**What the task asks:**
According to the article on linebacker Paris Lenon, how many total tackles did Karlos Dansby finish 2009 with?

**Passage:**
Dansby gone, but linebacker wants to avoid comparisons


New linebacker Paris Lenon runs in the sand pits during a recent workout with Cardinals' teammates in Tempe.
There have been a series of Paris Lenons.

The Cardinals' new inside linebacker is Paris Michael Lenon, whose father is Paris Milton Lenon. The linebacker's son is Paris Mason Lenon, while his grandfather was simply Paris Lenon.

Now that he's in Arizona, though, Lenon just wants to make a name for himself.

He's Paris Lenon. He isn't Karlos Dansby – the free agent whom Lenon is replacing and the linebacker who bolted the Cards for riches with the Miami Dolphins. Dansby had the name recognition. Lenon, despite his name's uniqueness, does not.

"I don't look at it like that," Lenon said after a recent workout at the team's Tempe facility. "(Dansby) was a very good player. He did a lot for this organization in the years he was here. But I am coming in as myself.

"That's for everybody else to talk about. My thing is that each person is different. I am who I am."

Playing weak inside linebacker for the Cards, Dansby finished 2009 with 113 total tackles, one sack and one interception. He also closed out the season with a flourish, starring in the Cards' Wild Card playoff win with a pick, a forced fumble and, in overtime, a fumble return for a touchdown.

Those were the flashy things that were easy to notice. Flashy probably won't be Lenon's calling card, defensive coordinator Bill Davis said.

"Paris is a mentally tough, quiet, just-get-your-job-done, lunch-pail kind of guy," Davis said. "He comes in every day and doesn't say much. He doesn't give you the 'wow' factor, you don't see the dynamic stuff. He is smart, he has a high football IQ and he has a lot of toughness."

The vibe of serious radiates from Lenon as he talks, even early in the offseason. He describes himself not with great detail, instead emphasizing "I just say I'm a football player."

**Record set:**

formula	space group	case	theory	remark	result
monolayer WSe2 on Cu(111)	-	-	ML-r²SCAN+rVV10 with HSE06 band edges	this method failed a lab check	E$_c$ − E$_F$ at the interface 0.65 eV
CaF$_2$(110) on Ca$_4$As$_2$O(001)	-	-	ML-r²SCAN+rVV10 with HSE06 band edges	-	valence band lineup (CaF$_2$ measured from Ca$_4$As$_2$O) -6.35 eV
monoclinic Li$_3$Y$_2$TiS$_6$	C2/m	-	ML-r²SCAN	-	incompressibility 55 GPa
Al	Fm-3m	dilute Ba solute	ML-r²SCAN	-	solution energy E$_{sol}$ (elemental solute reference) 3.25 eV
rhombohedral KAl$_3$SnP$_4$	R3m	temperature: 300	ML-r²SCAN+rVV10	-	isotope-pure κ$_{ph}$ at room temperature, averaged over directions (BTE, r2SCAN) 11.6 W m-1 K-1
monoclinic SnO$_2$	P2$_1$/c	O$_{i}$ migration, ion charge: 1, path: the easiest	ML-HSE06 on a learned potential's paths	-	migration energy 1.07 eV
Si/In$_{0.125}$Al$_{0.0625}$Ga$_{0.8125}$As, pseudomorphic on Si$_{0.125}$Ge$_{0.875}$(001)	-	-	ML-HSE06+SOC	this method failed a lab check	valence band lineup (Si measured from In$_{0.125}$Al$_{0.0625}$Ga$_{0.8125}$As) -0.12 eV
rhombohedral CuFe(PTe$_4$)$_2$	R3	-	ML-HSE06	-	estimated band-gap energy 0.06 eV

**Exercise result:**
113 total tackles.